[R] error in predict glm (new levels cause problems)

K. Steinmann Katharina.Steinmann at stud.unibas.ch
Mon Aug 15 15:39:54 CEST 2005


Dear R-helpers,

I try to perform glm's with negative binomial distributed data.
So I use the MASS library and the commands:
model_1 = glm.nb(response ~ y1 + y2 + ...+ yi, data = data.frame)
and
predict(model_1, newdata = data.frame)


So far, I think everything should be ok.

But when I want to perform a glm with a subset of the data,
I run into an error message as soon as I want to predict values, based on the
new model.

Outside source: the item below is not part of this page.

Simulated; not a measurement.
{"formula": "Rb2CaCeSe4", "space_group": "P2/m", "property": "effective masses", "method": {"name": "r²SCAN+rVV10 without spin–orbit coupling or phonons, as the bare bands' conductivity masses, averaged over each edge's carriers at 300 K", "program": "The DFT code and BoltzTraP2 26.3.1"}, "notes": ["A carrier's mass is the harmonic mean over directions.", "The distance to the next band is the least at one k-point, among the states within 0.1 eV of the edge.", "Values are capped at 50 mₑ. A heavier mass is only rough, and the interpolation's noise can make it far too light.", "Coordinates of k are in the reciprocal axes of the conventional cell.", "The remaining notes are on the crystal's structure and ground state.", "r²SCAN leaves the 4f electron of trivalent Ce at the Fermi level, which can make an insulator a metal. A partly filled 4f shell has several states in r²SCAN, and a calculation can end in one that is up to 0.1 eV per atom above the lowest."], "caution": "Some of these results are doubtful; see the notes after them.", "values": {"electron_mass_mₑ": 35, "electron_masses_by_direction_mₑ": {"along b": 12, "at 4° from [101]": "over 50", "at 3° from [10−1]": "over 50"}, "electron_density_of_states_mass_mₑ": 34, "effective_density_of_conduction_states_at_300_K_per_cm3": 4.9e+21, "conduction_bottom_at": "zone-boundary point k = (0.5, 0.5, 0)", "distance_to_the_next_conduction_band_eV": 0.0, "hole_mass_mₑ": 1.3, "hole_masses_by_direction_mₑ": {"at 20° from [101]": 0.85, "along b": 1.4, "at 13° from [10−1]": 2.8}, "hole_density_of_states_mass_mₑ": 1.4, "effective_density_of_valence_states_at_300_K_per_cm3": 4e+19, "valence_top_at": "zone-boundary point k = (0.5, 0, −0.5)", "distance_to_the_next_valence_band_eV": 0.06}, "structure": {"cell": {"a": 7.372, "b": 4.328, "c": 8.236, "beta": 107.53}, "sites": [["Rb", "1a", 0, 0, 0], ["Rb", "1e", 0.5, 0.5, 0], ["Ca", "1f", 0, 0.5, 0.5], ["Ce", "1g", 0.5, 0, 0.5], ["Se", "2m", 0.246, 0, 0.6976], ["Se", "2n", 0.2764, 0.5, 0.3022]], "relaxed_in": "r²SCAN+rVV10", "starting_structure": "a calculated one from the Alexandria database"}, "ground_state": {"method": "r²SCAN+rVV10", "program": "dft", "energy_above_hull_meV_per_atom": 11, "magnetic_order": "none"}, "notes_on_the_results": {"notes": ["The conduction band comes within 0.02 eV of its bottom at the zone-boundary point k = (0.5, 0, −0.5) too.", "Electrons, whose edge lies at the zone-boundary point k = (0.5, 0.5, 0): 12.1 mₑ along b, 570 at 4° from [101] and over 2100 at 3° from [10−1], with a harmonic mean of 35.3. Their band comes within 0.02 eV of that edge at the zone-boundary point k = (0.5, 0, −0.5), where the gap counts as direct. Their density-of-states mass, with all bands and valleys, is 33.8 mₑ. At the edge's own wavevector, the next band lies 0.03 eV higher. Among the states within 0.1 eV of the edge, that vertical distance falls to zero.", "HSE06 puts a band edge in another valley, so the masses may differ from these.", "The gap of these bands, 0.95 eV, is well under HSE06's with spin–orbit coupling, 1.63, so their edges may be other states than the real ones, or have other shapes.", "The conduction band may be cerium's 4f, which r²SCAN misplaces.", "A check of the slopes at some points suggests that the interpolation makes the electrons about 9% too heavy.", "The remaining notes are on the crystal's structure and ground state.", "At its size, the gap in r²SCAN+rVV10 is typically 20 to 40% too narrow, by our tests, and can be under half the real one.", "Its Ce comes out tetravalent, with no moment, which is doubtful in a compound without N, O, F or Cl: in our tests Ce was trivalent in all 30 such compounds that had a gap and a measured structure, though most of their formulas ask for that. So the real crystal, if it exists, may have moments on Ce, and then a narrower gap or none, whatever the method's usual error."], "on_the_method": {"known_error": "We have no test on bands as narrow as its electrons', whose masses depend strongly on the functional, and whose real carriers often hop as small polarons."}}, "run_times": {"this_property": ["r²SCAN+rVV10 single point with band energies, 5 runs (8 atoms, 96 k-points): from 8 s (bands at 256 k-points) to 15 s (bands at 289 k-points) on 16 vCPUs, summing to 58 s.", "r²SCAN+rVV10 single point with band energies (8 atoms, 96 k-points, bands at 1 k-point): 15 s on 4 vCPUs (Intel Xeon).", "BoltzTraP2, band interpolation and Boltzmann transport (8 atoms, 10 bands, 573 irreducible k-points): 6 s on 4 vCPUs (AMD EPYC).", "Together these used 17 vCPU-minutes."]}}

The problem seems to be the reduced number of levels of one of the
factors yi ( a categorical factor) in the subset of the original data set.

On cran search I found some related hint, that the line "mf$drop.unused.levels
<- TRUE " in the glm (or glm.nb) function could cause the problem.

Therefore I changed the line to "mf$drop.unused.levels <- FALSE ".
Indeed the error message disappears and when I compare the prediction of model_1
with the prediction of the model, carried out with the full data set but with
the changed glm.nb function, I get the same predicted numbers.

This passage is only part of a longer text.